Don't know if this helps but here:
You can use xrandr to change the position of your screen, but it will be temporaly so you have to use the display app to make it persistant. I don't know where Fedora keeps those settings when not using the Xorg.conf.
- Get the monitor identifier:
xrandr --verbose | grep -i identifier
xrandr --output [identifier here] --rotate normal
--rotate rotation
Rotation can be one of 'normal', 'left', 'right' or 'inverted'.
This causes the output contents to be rotated in the specified
direction. 'right' specifies a clockwise rotation of the picture
and 'left' specifies a counter-clockwise rotation.
I can't test it because it says here "rotation not supported".

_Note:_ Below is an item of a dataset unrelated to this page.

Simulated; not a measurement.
{"formula": "RbBa2IO6", "space_group": "R-3", "property": "refractive index and optical absorption", "method": {"name": "r²SCAN by independent particles, moved to HSE06's gap, without excitons, local fields, phonons or spin–orbit coupling", "program": "dft", "known_error": "In our tests on 54 crystals with direct gaps over 1.2 eV, it missed the refractive index measured below the gap by 3% on average, while Abbe numbers were about a quarter too high, and absorption near the edge was often only half the measured."}, "notes": ["If p, d or f levels of I form a band edge, spin–orbit coupling mixes them, which can brighten a weak or forbidden transition, though not one that parity forbids, and can shrink the spread between polarisations.", "The remaining notes are on the crystal's structure and ground state.", "The gap in r²SCAN is typically 20 to 30% too narrow, by our tests."], "caution": "The crystal's structure or ground state is in some doubt; see the notes after the results.", "values": {"refractive_index_at_long_wavelengths": 1.81, "electronic_permittivity": 3.26, "refractive_index_at_589_nm": 1.83, "refractive_index_at_589_nm_by_polarisation": {"across c": 1.83, "along c": 1.82}, "birefringence_at_long_wavelengths": 0.011, "birefringence_at_589_nm": 0.012, "abbe_number": 48, "onset_of_direct_absorption_at_1_per_μm_eV": 5.3, "onset_above_band_gap_eV": 0.65, "onset_of_direct_absorption_at_10_per_μm_eV": 6.16, "direct_absorption_at_589_nm_per_μm": 0, "efficiency_of_an_ideal_solar_cell_0.5_μm_thick_by_direct_absorption_percent": 0.0}, "structure": {"cell": {"a": 6.394, "c": 14.634}, "sites": [["Rb", "3a", 0, 0, 0], ["Ba", "6c", 0, 0, 0.2565], ["I", "3b", 0, 0, 0.5], ["O", "18f", 0.0444, 0.2598, 0.5748]], "relaxed_in": "r²SCAN", "starting_structure": "a calculated one from the Alexandria database"}, "ground_state": {"method": "r²SCAN", "program": "dft", "energy_above_hull_meV_per_atom": 27, "magnetic_order": "none"}, "notes_on_the_results": {"notes": ["Every transition is moved up by 1.15 eV, which makes the least direct gap 5.02 eV, as in HSE06. The band gap in HSE06 is 4.65 eV, and without phonons nothing is absorbed between the two.", "The transition across r²SCAN's least direct gap, at Γ, is forbidden or nearly so: its Kane energy 2|p|²/m is under 0.01 eV. The first transition at that point whose mean Kane energy is 1 eV or more lies 0.72 eV higher.", "Some polarisation reaches 1 per μm at 5.27 eV, and at 5.37 eV all of them do, a spread of 0.09 eV. By axis, it is first reached at 5.27 eV across c and 5.37 eV along c.", "Up to 12 eV, the mean ε₂, smoothed by 0.1 eV, has peaks of 2.1 at 6.5 eV, 4.4 at 9.0 eV and 6.3 at 10.6 eV.", "The onsets share the error of HSE06's gap. In our tests on crystals other than halides to which it gave 4 to 6 eV, HSE06 missed 14 measured band gaps by 0.4 eV on average, nearly always too narrow, and 28 edges of absorption by as much, either way.", "The remaining notes are on the crystal's structure and ground state.", "The crystal lies 27 meV per atom above another structure of this formula, one from our own calculations in space group P2_1/m."]}, "run_times": {"this_property": ["HSE06 single point with band energies (10 atoms, 3×3×3 k-mesh, bands at 5 k-points): 12 s on 16 vCPUs (Intel Xeon 6975P-C).", "r²SCAN single point with independent-particle optics (10 atoms, 98 k-points, 87 bands, k·p interpolation between the k-points): 32 s on 4 vCPUs (Intel Xeon).", "r²SCAN single point with independent-particle optics (10 atoms, 98 k-points, 1 k-point for the optics, 30 empty bands): 8 s on 4 vCPUs (AMD EPYC).", "Together these used 5.9 vCPU-minutes."]}}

I'm being lazy because I don't want to edit the xorg.conf file right now sorry.
Another way that may work.
- Drop to the terminal.
CTRL+SHIFT+F2
- Log in and type:
init 3
This will disable the X-Server.
- Run the xconfig app:
/usr/bin/system-config-display
- edit the xorg.conf file
Code:
Section "Device"
Identifier "Device0"
Driver "nvidia"
VendorName "NVIDIA Corporation"
Option "RandRRotation" "boolean"
Option "Rotate" "string"
EndSection
Where boolean should be 0 and string should be off(or normal but with but enabling RandRRotation with 1).